Second child jail 'a huge mistake'

The Medway centre was highly criticised in January

A prison campaign group says the opening of a second child jail, only months after the first was the subject of a highly critical report, is a mistake.

The Rainsbrook Secure Training Centre in Onley, Northamptonshire, opens on Friday and is expected to house up to 40 children.

It is being run by Rebound ECD, the same Group 4 Security company that runs Britain's first child jail, the Medway Secure Training Centre in Kent.

[ image: Inside a cell at the Medway Secure Training Centre]
Inside a cell at the Medway Secure Training Centre
In January, the Social Services Inspectorate published a damning report claiming staff used excessive force against children and were poorly trained.

It said the centre was "facing a crisis". It had seen 14 disturbances since it opened in April 1998 and more than a third of its staff had left following assaults.

Offenders, aged between 12 and 14, felt a sense of "injustice and powerlessness".

A report by the Howard League charity says it is "a huge mistake" to open a second jail.

It is against the incarceration of young children and says it is not an effective way of treating them.

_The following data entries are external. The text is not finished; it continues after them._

0.3277, 0.2525], ["O", 0.9918, 0.2868, 0.77], ["O", 0.301, 0.0237, 0.4162], ["O", 0.8277, 0.8666, 0.3007], ["Ga", 0.5879, 0.2116, 0.6012], ["Ge", 0.3723, 0.4617, 0.683], ["O", 0.0005, 0.4423, 0.851], ["O", 0.9911, 0.7229, 0.766], ["O", 0.6756, 0.0914, 0.6174], ["O", 0.6094, 0.6067, 0.5396], ["O", 0.9479, 0.3396, 0.6629], ["Ge", 0.4239, 0.6611, 0.3369], ["Ge", 0.0416, 0.2665, 0.2946], ["O", 0.4554, 0.4067, 0.6429], ["O", 0.706, 0.0114, 0.4015], ["Ge", 0.4716, 0.0698, 0.7563], ["Ge", 0.6469, 0.0248, 0.6787], ["Ga", 0.5054, 0.4645, 0.5812], ["O", 0.4914, 0.9159, 0.4558], ["Ge", 0.5718, 0.743, 0.5536], ["Ga", 0.2592, 0.5007, 0.5896], ["O", 0.9481, 0.1328, 0.2505], ["Ge", 0.6302, 0.6389, 0.4655], ["H", 0.5455, 0.4243, 0.2582], ["H", 0.4266, 0.5523, 0.2351], ["H", 0.7591, 0.5806, 0.232], ["H", 0.1237, 0.1407, 0.2253], ["H", 0.7766, 0.5069, 0.915], ["H", 0.7786, 0.0225, 0.869], ["H", 0.6894, 0.9299, 0.8278], ["H", 0.5145, 0.9167, 0.911]]}, "definitions": "The barrier for holes is the channel's valence edge less the insulator's, and that for electrons is the insulator's conduction edge less the channel's. By our own rule, the glass's valence edge passes over one filled level for every 20 anions, which in oxides usually puts it 0.2 to 0.7 eV under the highest, and with nitrogen can put it further. Its conduction edge passes over up to as many empty levels that are spread over fewer than ten atoms.", "run_times": ["r²SCAN and HSE06 on the channel in our DFT code, 2 runs (3 to 12 atoms): 24 to 45 s each on 16 vCPUs (AMD EPYC, Intel Xeon).", "melt, quench and vibrations of the glass with PET-MAD, 6 runs (115 atoms): 2,161 to 2,364 s each on 4 vCPUs (AMD EPYC).", "r²SCAN relaxation of the glass in our DFT code, 6 runs (115 atoms): 174 to 769 s each on 16 vCPUs (AMD EPYC, Intel Xeon).", "levels of the glass in our DFT code, once with HSE06 and twice with dielectric-dependent PBE0, 6 runs (115 atoms): 509 to 985 s each on 16 vCPUs (AMD EPYC, Intel Xeon).", "melt and quench of the film with PET-MAD, 16 runs (142 atoms): 1,406 to 2,376 s each on 4 vCPUs (AMD EPYC, Intel Xeon).", "relaxation of the sheet on the film with PET-MAD and D3, 16 runs (178 atoms): 425 to 786 s each on 4 vCPUs (AMD EPYC).", "r²SCAN+rVV10 relaxation of the stack in our DFT code, 16 runs (178 atoms): 83 to 462 s each on 16 vCPUs (AMD EPYC, Intel Xeon)."]}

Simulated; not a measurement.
{"material": "P4₂/mnm TiO₂(100) on P-3m1 SbTe(0001)", "family": "junctions of semiconductors and insulators", "design": {"substrate": "SbTe", "film": "TiO2", "fit": 1}, "method": "Our DFT code. r²SCAN+rVV10 with PAW at 480 eV and a dipole correction, on two stoichiometric slabs that meet at one interface, in vacuum. A metal's slab is about 12 Å thick, and another's about 18 to 22 Å, or less in the densest crystals. The learned potential PET-MAD, with D3, thins the strained film, relaxes each slab's far face, and searches the placings of a few stored endings. It moves a magnetic metal, and some other magnets, only as a whole, and those thin as a usual metal does. For up to three pairs of endings, DFT then relaxes up to 6 Å on each side of the interface, with the rest of the film rigid, and the same atoms of each slab alone. The values are those of the pair with the highest work of separation less the cost of its two cuts, which is the potential's less what the bare slabs gain in DFT. Band edges are the unstrained bulk crystals' in HSE06, plus spin–orbit shifts from r²SCAN in VASP where an element is as heavy as Cu (in a magnet, only with Se, Br, Te or I). They are lined up by the atoms' potentials in each slab's middle, and followed to the interface along any field there. Where a metal's carriers enter r²SCAN's own bands, they are read just behind the relaxed atoms. The crystals were relaxed once beforehand in VASP's r²SCAN+rVV10, and PET-MAD ranked their faces.", "check_against_measurements": {"summary": "The valence offsets were compared with published measurements on 103 pairs, whatever face was measured, and the conduction offsets on 40, many of them derived from measured gaps. They were 0.91 and 0.93 eV off (root mean square). Half of the valence offsets were within 0.38 eV, but 19 missed by over 1 eV, and the worst by 3.9 eV. Sorted afterwards, those with a face that is said to be made neutral by a partly filled plane, or with a warning of a field, did no better than predicting no change, and those with a gap of over 6 eV were about 1.2 eV off. The work and the dipole are unchecked. About a fifth of the library was added after this comparison: most of its magnets, ordered alloys and semimetals, every crystal of over 24 atoms, and those with Pr, Nd or a noble gas.", "properties": {"valence offset": {"bar": "missed, with a mean error in a change of 0.92 eV, against a bar of 0.35 and 1.76 for predicting no change", "least_change_taken_as_resolved": "0.95 eV"}, "conduction offset": {"bar": "missed, with a mean error in a change of 0.70 eV, against a bar of 0.35 and 1.42 for predicting no change", "least_change_taken_as_resolved": "0.95 eV"}}}, "no_result": "The band edges of bulk SbTe couldn't be calculated, so no DFT was run on the interface. The electrons did not reach self-consistency.", "run_times": ["r²SCAN+rVV10 potentials and edges of a bulk crystal in our DFT code, 2 runs (6 to 12 atoms): 4 to 6 s each on 16 vCPUs (AMD EPYC).", "HSE06 band edges of a bulk crystal in our DFT code, 2 runs (6 to 12 atoms): 6 to 38 s each on 16 vCPUs (AMD EPYC).", "a step, with no result: 763 s on 16 vCPUs (AMD EPYC).", "structure search with the learned potential PET-MAD and D3 (276 atoms): 640 s on 16 vCPUs (AMD EPYC)."]}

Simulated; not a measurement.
{"reaction": "In(NHMe)3 → InH(NHMe)2 + HN=CH2", "what": "β-Hydride elimination from NHMe in tris(methylamido)indium, in the gas", "ligands": {"NHMe": "methylamido"}, "about": "Each species is calculated as one uncharged molecule in vacuum, in its lowest form found, whatever its form in a real solid, liquid or vapour. Molecules are chosen to fill series, and some have never been made.", "series": ["β-Hydride elimination from NHMe in M(NHMe)3, in the gas", "β-Hydride elimination from X in InX3, in the gas", "β-Hydride elimination from NHMe in In(NHMe)Z2, in the gas"], "method": {"program": "The DFT code, in Gaussian basis sets, with all electrons and scalar relativity (X2C).", "structures": "Shapes, conformers and spins were searched with the learned potential OrbMol-v2. The lowest few of each spin were then relaxed in PBE0-D3(BJ), which also gave the harmonic vibrations. That used x2c-TZVPPall on C and H, and the energies' basis on other atoms.", "energies": "Single points on those structures, each with a search for lower electronic states, in x2c-TZVPPall (quadruple zeta from K on) with added diffuse functions, and with no counterpoise correction. Open shells are unrestricted, and so is a singlet where that lowers it. Each species has the spin that is lowest in ωB97M-V, which is the main method. ωB97M(2) is a double hybrid.", "CCSD(T)": "On restricted Hartree–Fock orbitals, in x2c-TZVPPall, plus MP2's change on going to x2c-QZVPPall with added diffuse functions. Hf to Hg instead have cc-pwCVTZ-PP and cc-pwCVQZ-PP, with core potentials. The valence is correlated, with any shells just under it, and the rest is frozen. It isn't extrapolated to a complete basis.", "thermal_terms": "An ideal gas at 1 bar, of rigid rotors with PBE0-D3(BJ)'s unscaled harmonic vibrations. The entropy of modes under about 100 cm⁻¹ is damped by Grimme's formula. Only one conformer counts, so entropies and free energies of floppy molecules are rough. All the methods share these terms, and the spin–orbit shift.", "charges_and_bond_orders": "Intrinsic charges and spin populations come from the DFT code's own form of intrinsic atomic orbitals, and bond orders are Wiberg–Mayer indices in similar orbitals.", "spin_orbit_coupling": "Its shift is that of self-consistent two-component PBE0, in a triple-zeta basis with spin–orbit core potentials on heavy atoms. A light degenerate radical has its first-order lowering instead, and a free F, Cl or Br atom has its hydride's shift plus that lowering (an atom's from the DFT code's built-in PBE atom)."}, "check_against_measurements": "This kind of step is unchecked, as the check had no such case. On 16 measured enthalpies of reductive elimination (of H2, CH4, SiH4 or a halogen, mostly from groups 13 and 14), ωB97M-V is off by a mean of 11 kJ/mol (3.7%), and passes the marks that were set beforehand.", "check_of_the_search": "Of 139 random reactions that were searched again, with 2.5 times the effort and other random starts, 0 of 263 species and 2 of 32 saddles came out over 4 kJ/mol lower. The largest fall in a barrier was 41 kJ/mol (13%). The reaction enthalpies moved by a mean of 0.1 kJ/mol (0.04%). That leaves out 1 whose repeat hadn't ended.", "products_less_reactants": {"enthalpy_at_298_K_kJ_per_mol": {"ωB97M-V": 90.7, "PBE0-D3(BJ)": 103.4, "r²SCAN-D4": 97.8, "ωB97M(2)": 94.7, "CCSD(T)": 92.7}, "agreement": "The 5 values agree on its sign. They span 13 kJ/mol, or 14% of ωB97M-V's.", "its_parts_kJ_per_mol": {"ωB97M-V electronic energy": 108.9, "spin–orbit shift": -0.1, "PBE0-D3(BJ) zero-point energy": -19.8, "heating to 298 K": 1.6}, "PBE0-D3(BJ)_entropy_at_298_K_J_per_mol_K": 166, "ωB97M-V_Gibbs_energy_at_1_bar_kJ_per_mol": {"298 K": 41, "500 K": 7, "700 K": -28}, "D3(BJ)_dispersion's_part_of_PBE0's_value_kJ_per_mol": 7.5}, "barrier": {"path": "One step, in the reactant's spin, in which a hydrogen moves from the ligand's β carbon to the centre, through a four-membered ring. No other mechanism was searched, and one may be faster.", "search": "It's the lowest found in 32 tries with the learned potential OrbMol-v2, refined in PBE0-D3(BJ). Only the potential's own saddle, which lies close by, was followed downhill to both sides.", "check_against_measurements": "This reaction counts as unchecked, as the check had too few cases like it. A check on 9 measured activation energies (of β-hydride elimination from alkyls of B, Al and Ga, and of the decay of SiH4, Si2H6 and GeH4) missed its marks, as only 5 gave a saddle in PBE0. With ωB97M-V added for such saddles, 9 of the same cases give one, and ωB97M-V is off by a mean of 10 kJ/mol (6.3%), and most on Si2H6, whose saddle lies under its products. Its changes between like molecules are 83% off, and too few are clear for a verdict.", "from_the_separate_reactants_to_the_saddle_without_tunnelling": {"enthalpy_at_298_K_kJ_per_mol": {"ωB97M-V": 165.7, "PBE0-D3(BJ)": 161.7, "r²SCAN-D4": 146.3, "ωB97M(2)": 168.4, "CCSD(T)": 165.9}, "agreement": "The 5 values agree on its sign. They span 22 kJ/mol, or 13% of ωB97M-V's.", "its_parts_kJ_per_mol": {"ωB97M-V electronic energy": 181.7, "spin–orbit shift": 0.1, "PBE0-D3(BJ) zero-point energy": -13.3, "heating to 298 K": -2.8}, "PBE0-D3(BJ)_entropy_at_298_K_J_per_mol_K": -11, "ωB97M-V_Gibbs_energy_at_1_bar_kJ_per_mol": {"298 K": 169, "500 K": 170, "700 K": 171}, "D3(BJ)_dispersion's_part_of_PBE0's_value_kJ_per_mol": -3.5}, "saddle_in_PBE0-D3(BJ)": {"imaginary_wavenumber_cm⁻¹": 728, "breaking": [{"bond": "C–H", "length_Å": 1.707, "order": 0.32}, {"bond": "In–N", "length_Å": 2.278, "order": 0.4}], "forming": [{"bond": "In–H", "length_Å": 1.91, "order": 0.45}], "moving_hydrogen's_intrinsic_charge_e": -0.19, "centre's_intrinsic_charge_e": 1.02, "atoms_Å": "In 0.000 0.000 0.000; C -1.856 -1.507 1.854; N -0.825 -0.487 1.798; H -1.507 -2.536 1.689; H -2.361 -1.482 2.826; H -2.619 -1.306 1.099; H -0.126 -0.645 2.511; C 1.843 1.511 -1.818; N 1.811 0.700 -0.612; H 1.065 2.275 -1.766; H 2.802 2.035 -1.896; H 1.698 0.954 -2.755; H 2.511 -0.027 -0.655; C -1.819 0.611 -1.657; N -1.514 1.530 -0.747; H -2.808 0.157 -1.737; H -1.252 0.615 -2.584; H -1.081 -0.887 -1.301; H -2.225 1.576 -0.023"}}, "rates": {"method": "Transition-state theory for this one path, with no tunnelling or recrossing. It's capped where the step or its reverse would outrun the collisions of hard spheres 5 Å across. It's the forward rate alone, in the high-pressure limit, so a small molecule at a reactor's pressure can be far slower, and a surface far faster. The rates aren't checked against measurements, and an error of 10 kJ/mol changes one 8-fold at 300 °C. The methods share their entropies, whose error can be tenfold too, and isn't in the spread.", "200 °C": {"log10_of_the_rate_per_s": {"ωB97M-V": -5.8, "PBE0-D3(BJ)": -5.3, "r²SCAN-D4": -3.6, "ωB97M(2)": -6.1, "CCSD(T)": -5.8}, "spread_across_methods_in_powers_of_ten": 2.4, "in_ωB97M-V": {"set_by": "the saddle", "ΔH_kJ_per_mol": 165, "log10_of_the_prefactor_of_exp(−ΔH/RT)_per_s": 12.4}}, "300 °C": {"log10_of_the_rate_per_s": {"ωB97M-V": -2.5, "PBE0-D3(BJ)": -2.1, "r²SCAN-D4": -0.7, "ωB97M(2)": -2.7, "CCSD(T)": -2.5}, "spread_across_methods_in_powers_of_ten": 2.0, "in_ωB97M-V": {"set_by": "the saddle", "ΔH_kJ_per_mol": 165, "log10_of_the_prefactor_of_exp(−ΔH/RT)_per_s": 12.5}}, "400 °C": {"log10_of_the_rate_per_s": {"ωB97M-V": -0.1, "PBE0-D3(BJ)": 0.2, "r²SCAN-D4": 1.4, "ωB97M(2)": -0.3, "CCSD(T)": -0.2}, "spread_across_methods_in_powers_of_ten": 1.7, "in_ωB97M-V": {"set_by": "the saddle", "ΔH_kJ_per_mol": 164, "log10_of_the_prefactor_of_exp(−ΔH/RT)_per_s": 12.6}}}, "species": [{"species": "In(NHMe)3", "name": "tris(methylamido)indium", "formula": "C3H12InN3", "spin": "singlet", "starts_relaxed": {"by the learned potential": 32, "by DFT, until clearly higher": 2}, "in_PBE0-D3(BJ)": {"bonds_to_the_centre": [{"ligand": "NHMe", "count": 3, "distances_Å": {"In–N": 2.019}, "bond_order": 0.89, "relaxed_force_constant_N_per_m": 247, "ligand's_intrinsic_charge_e": -0.37}], "angles_degrees": {"N–In–N": [119]}, "centre's_charge_e": {"intrinsic": 1.1, "Bader": 1.6}, "dipole_moment_D": 1.57, "highest_filled_level_eV": -6.03, "orbital_gap_eV": 5.15, "zero_point_energy_kJ_per_mol": 420.0, "entropy_at_298_K_J_per_mol_K": 460, "strongest_harmonic_infrared_bands_[cm⁻¹,km/mol]": [[404, 137], [580, 117], [1130, 312], [2980, 393], [3034, 136]], "atoms_Å": "In 0.000 0.000 0.000; C 0.196 -1.145 2.843; N -0.618 -0.969 1.660; H 0.159 -0.305 3.550; H -0.095 -2.048 3.392; H 1.243 -1.281 2.560; H -1.601 -0.925 1.878; C 2.521 1.046 -1.412; N 1.973 0.315 -0.290; H 1.913 0.876 -2.304; H 2.577 2.134 -1.262; H 3.532 0.699 -1.655; H 2.553 0.384 0.530; C -2.719 0.118 -1.425; N -1.283 0.251 -1.539; H -3.236 1.031 -1.099; H -3.164 -0.187 -2.379; H -2.967 -0.666 -0.704; H -1.017 0.908 -2.255"}}, {"species": "InH(NHMe)2", "name": "hydridobis(methylamido)indium", "formula": "C2H9InN2", "spin": "singlet", "starts_relaxed": {"by the learned potential": 32, "by DFT, until clearly higher": 3}, "in_PBE0-D3(BJ)": {"bonds_to_the_centre": [{"ligand": "H", "count": 1, "distances_Å": {"In–H": 1.702}, "bond_order": 0.92, "relaxed_force_constant_N_per_m": 202, "ligand's_intrinsic_charge_e": -0.17}, {"ligand": "NHMe", "count": 2, "distances_Å": {"In–N": 2.009}, "bond_order": 0.95, "relaxed_force_constant_N_per_m": 302, "ligand's_intrinsic_charge_e": -0.36}], "angles_degrees": {"H–In–N": [123, 125], "N–In–N": [112]}, "centre's_charge_e": {"intrinsic": 0.9, "Bader": 1.42}, "dipole_moment_D": 0.31, "highest_filled_level_eV": -5.92, "orbital_gap_eV": 5.39, "zero_point_energy_kJ_per_mol": 295.1, "entropy_at_298_K_J_per_mol_K": 399, "strongest_harmonic_infrared_bands_[cm⁻¹,km/mol]": [[332, 90], [429, 132], [1143, 203], [1872, 129], [2986, 267]], "atoms_Å": "In 0.000 0.000 0.000; H -1.492 0.739 -0.350; C 1.484 -2.215 1.586; N 0.248 -1.548 1.256; H 1.725 -2.157 2.655; H 2.318 -1.754 1.053; H 1.482 -3.277 1.306; H -0.550 -1.940 1.727; C 1.930 1.683 -1.761; N 1.732 0.603 -0.824; H 2.356 1.344 -2.714; H 2.587 2.470 -1.370; H 0.975 2.159 -1.996; H 2.589 0.134 -0.582"}}, {"species": "HN=CH2", "name": "methanimine", "formula": "CH3N", "smiles": "C=N", "spin": "singlet"}], "run_times": ["search over shapes, conformers and spins, with the learned potential OrbMol-v2, 3 runs (5 to 19 atoms): 16 to 173 s each on 4 vCPUs (AMD EPYC).", "PBE0-D3(BJ) relaxations and vibrations, in the DFT code (19 atoms): 316 s on 8 vCPUs (AMD EPYC).", "single points in four functionals, with PBE0's charges and bond orders, in the DFT code, 2 runs (19 atoms): 83 to 110 s each on 8 vCPUs (AMD EPYC).", "PBE0-D3(BJ) relaxations and vibrations, in the DFT code, 2 runs (5 to 14 atoms): 31 to 220 s each on 4 vCPUs (AMD EPYC).", "single points in four functionals, with PBE0's charges and bond orders, in the DFT code, 2 runs (5 to 14 atoms): 21 to 92 s each on 4 vCPUs (AMD EPYC).", "PBE0 single points without and with spin–orbit coupling, in the DFT code, 2 runs (19 atoms): 10 to 16 s each on 8 vCPUs (AMD EPYC).", "CCSD(T) in a triple-zeta basis, and MP2 in a quadruple-zeta one, in the DFT code, 3 runs (14 to 19 atoms): 48 to 379 s each on 16 vCPUs (AMD EPYC).", "PBE0 single points without and with spin–orbit coupling, in the DFT code, 2 runs (5 to 14 atoms): 6 to 8 s each on 4 vCPUs (AMD EPYC).", "CCSD(T) in a triple-zeta basis, and MP2 in a quadruple-zeta one, in the DFT code (5 atoms): 10 s on 4 vCPUs (AMD EPYC).", "search for the saddle point, with the learned potential OrbMol-v2 (19 atoms): 447 s on 4 vCPUs (AMD EPYC).", "PBE0-D3(BJ) saddle search and vibrations, in the DFT code (19 atoms): 143 s on 8 vCPUs (AMD EPYC)."]}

'Criminal attitudes strengthened'

Assistant director Fran Russell said: "Experience has already shown that this kind of institution strengthens the criminal attitudes of the children it is supposed to help.

"The cost of this mistake is not just the money it takes to build and run secure training centres, but also the wider cost to the community of exacerbating a child's offending in the long term."

The Howard League says a similar institution in Northern Ireland, the Lisnevin Training Centre, was found in 1995 to have a re-offending rate of 100% within two years.

But it says an intensive community supervision project in Sheffield was forced to close last month due to lack of funds.

This is despite it costing £10,000 a year to run, compared to an estimated £110,000 a year for the child prisons.

The Howard League claims that, in its three years, it has managed to reduce re-offending rates by 60%.

''Out of control'

Fran Russell believes the introduction of child prisons was a result of several factors, including the killing of Jamie Bulger in Liverpool, a number of council estate disturbances in 1995 and media highlighting of cases of serious repeat offenders.

"This gave the impression that young people were out of control when there are very few children who are persistent offenders and repeat offending only tends to last for a short period," she said.

Rebound says it has made improvements at Medway and assault rates on staff have fallen.

It says that there is also more support for young people and greater confidence among staff.

But the Howard League argues that the concept of jailing children is "fundamentally flawed".